Here is a set of patches that adds per-task delay accounting to
Linux. In this context, delays is the time spent by a task
waiting for some resource to become available. Currently the patches
record (or make available) the following delays:
CPU delay: time spent on runqueue waiting for a CPU to run on
Block I/O delay: waiting for block I/O to complete (including any
wait for queueing the request)
Page fault delay: waiting for page faults (major & minor) to get
completed
Having this information allows one to adjust the priorities (cpu, io)
and rss limits of a task. e.g. if task A is spending too much time
waiting for block I/O to complete compared to task B, bumping up
A's I/O priority relative to that of B might help.This isn't particularly
useful if one always want A to get more I/O bandwidth than B. But if one
is interested in dynamically adjusting priorities, delay statistics
complete the feedback loop.
The statistics are collected by simple timestamping and recording of
intervals in the task_struct. The cpu stats are already being collected
by the schedstats so no additional code is needed in the hot path of a
context switch.
They are made available through a connector interface which allows
- stats for a given <pid> to be obtained in response to a command
which specifies the <pid>. The need for dynamically obtaining delay
stats is the reason why piggybacking delay stats onto BSD process
accounting wasn't considered.
- stats for exiting tasks to be sent to userspace listeners. This can
be useful for collecting statistics by any kind of grouping done by
the userspace agent. Such groupings (banks/process aggregates/classes)

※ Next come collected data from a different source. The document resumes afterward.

1. Ti0.67La0.26Mg0.07Ox glass: ML-r2SCAN+rVV10 (remark: a learned potential made the glass) E_form -3.47 eV/atom
2. amorphous Cr31Te44S25: ML-r2SCAN+rVV10 (remark: a learned potential made the glass) E_form -0.31 eV/atom
3. aluminum silicon oxynitride glass (Al0.71Si0.29O1.039N0.404): ML-r2SCAN+rVV10 (remark: a learned potential made the glass) E_form -2.56 eV/atom
4. In0.48H0.18B0.18Ta0.16 glass (mass density 2.058 g cm⁻³): ML-r2SCAN+rVV10 (remark: a learned potential made the glass) E_form 0.09 eV/atom
5. Al0.54La0.28Hf0.18Ox glass: ML-r2SCAN+rVV10 (remark: a learned potential made the glass) E_form -3.50 eV/atom
6. tin gallium indium oxide glass (Ga/(Sn+Ga+In) = 0.22, In/(Sn+Ga+In) = 0.04): ML-r2SCAN+rVV10 (remark: a learned potential made the glass) E_form -1.79 eV/atom
7. Sr0.7C0.23H0.07 glass (mass density 2.197 g cm⁻³): ML-r2SCAN+rVV10 (remark: a learned potential made the glass) E_form -0.04 eV/atom
8. Se0.53Sb0.26Si0.21 glass: ML-r2SCAN+rVV10 (remark: a learned potential made the glass) E_form -0.24 eV/atom
9. amorphous As49In29Lu22 oxide: ML-r2SCAN+rVV10 (remark: a learned potential made the glass) E_form -2.15 eV/atom
10. amorphous As33Ge18Te27Se22: ML-r2SCAN+rVV10 (remark: a learned potential made the glass) E_form 0.01 eV/atom
11. amorphous Al69P31 oxide: ML-r2SCAN+rVV10 (remark: a learned potential made the glass) E_form -2.95 eV/atom
12. Sb0.4S0.26Se0.23B0.11 glass: ML-r2SCAN+rVV10 (remark: a learned potential made the glass) E_form -0.24 eV/atom
13. amorphous Hf77Zn18Ba5 oxide: ML-r2SCAN+rVV10 (remark: a learned potential made the glass) E_form -3.44 eV/atom
14. Ga0.44Zn0.31W0.15In0.1Ox glass: ML-r2SCAN+rVV10 (remark: a learned potential made the glass) E_form -1.92 eV/atom
15. Se0.48S0.35Ge0.17 glass: ML-r2SCAN+rVV10 (remark: a learned potential made the glass) E_form -0.09 eV/atom
16. amorphous N82Se18 oxide: ML-r2SCAN+rVV10 (remark: a learned potential made the glass) E_form -1.02 eV/atom
17. hafnium silicon zirconium aluminum oxynitride glass (Hf0.61Si0.14Zr0.14Al0.11O0.323N1.081): ML-r2SCAN+rVV10 (remark: a learned potential made the glass) E_form -2.03 eV/atom
18. amorphous Zn49In28Al23 oxide: ML-r2SCAN+rVV10 (remark: a learned potential made the glass) E_form -2.03 eV/atom
19. amorphous Zn64Mo33Lu3 oxide: ML-r2SCAN+rVV10 (remark: a learned potential made the glass) E_form -2.00 eV/atom
20. Si0.58Ge0.19P0.15Na0.08Ox glass: ML-r2SCAN+rVV10 (remark: a learned potential made the glass) E_form -2.58 eV/atom
21. Zr0.62P0.26Nb0.12Ox glass: ML-r2SCAN+rVV10 (remark: a learned potential made the glass) E_form -3.24 eV/atom
22. glassy Al0.61Ge0.3Fe0.09: ML-r2SCAN+rVV10 (remark: a learned potential made the glass) E_form 0.12 eV/atom
23. amorphous B52Y48 oxynitride with 51% N: ML-r2SCAN+rVV10 (remark: a learned potential made the glass) E_form -2.29 eV/atom
24. glassy Ti0.72Co0.21P0.07: ML-r²SCAN (remark: a learned potential made the glass) E_form -0.24 eV/atom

| Compound | Symmetry | Functional | 44 component of the elastic stiffness tensor in Voigt notation [GPa] |
|---|---|---|---|
| Ba2TiSi4Ga3 | P-31c, #163 | ML-DFT-r2SCAN | 45 |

## Y-Ni-Al compound Y2Ni3Al5 in Cmc21
ML-DFT-r2SCAN results
rms band velocity at the Fermi level: 3.86 ×10⁵ m/s

## hafnium aluminum carbide Hf3AlC2 in P63/mmc
ML-r2SCAN+rVV10 results
rms band velocity at the Fermi level: 6.16 ×10⁵ m/s

## MgRhGe14 in Amm2
ML-DFT-r2SCAN results
rms band velocity at the Fermi level: 4.72 ×10⁵ m/s

## Mn3ZrSi4 in Pmm2
ML-DFT-r2SCAN results
rms band velocity at the Fermi level: 2.80 ×10⁵ m/s

## V9BAsO6 in P4mm
ML-DFT-r2SCAN results
rms band velocity at the Fermi level: 2.05 ×10⁵ m/s

## niobium gallium oxide Nb12GaO20 in I23
ML-DFT-r2SCAN results
rms band velocity at the Fermi level: 1.28 ×10⁵ m/s

## Y-Pt-Al compound YPt3Al9 in R32
ML-DFT-r2SCAN results
rms band velocity at the Fermi level: 6.91 ×10⁵ m/s

## Ca2Ir4GeB3 in P42/mmc
ML-DFT-r2SCAN results
rms band velocity at the Fermi level: 5.18 ×10⁵ m/s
Predictions of a model fitted to DFT.

When SbTi on amorphous HfO2 is calculated with ML-r2SCAN (remark: a learned potential made the glass; this method failed a lab check), the effective workfunction Φ_eff is 3.83 eV.
We ran ML-r2SCAN on CdAl on amorphous ZrO2 (remark: a learned potential made the glass; this method failed a lab check) and found that its effective workfunction Φ_eff is 3.65 eV.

have been proposed by different projects.
Comments on the patches are requested.
--Shailabh
Series
delayacct-init.patch
delayacct-blkio.patch
delayacct-pgflt.patch
delayacct-connector.patch
Shailabh Nagar <[email protected]> wrote:
>
> They are made available through a connector interface which allows
> - stats for a given <pid> to be obtained in response to a command
> which specifies the <pid>. The need for dynamically obtaining delay
> stats is the reason why piggybacking delay stats onto BSD process
> accounting wasn't considered.
I think this is the first time that anyone has come out with real code
which does per-task accounting via connector.
Which makes one wonder where this will end up. If numerous different
people add numerous different accounting messages, presumably via different
connector channels then it may all end up a bit of a mess. Given the way
kernel development happens, that's pretty likely.
For example, should the next developer create a new message type, or should
he tack his desired fields onto the back of yours? If the former, we'll
end up with quite a lot of semi-duplicated code and a lot more messages and
resources than we strictly need. If the latter, then perhaps the
versioning you have in there will suffice - I'm not sure.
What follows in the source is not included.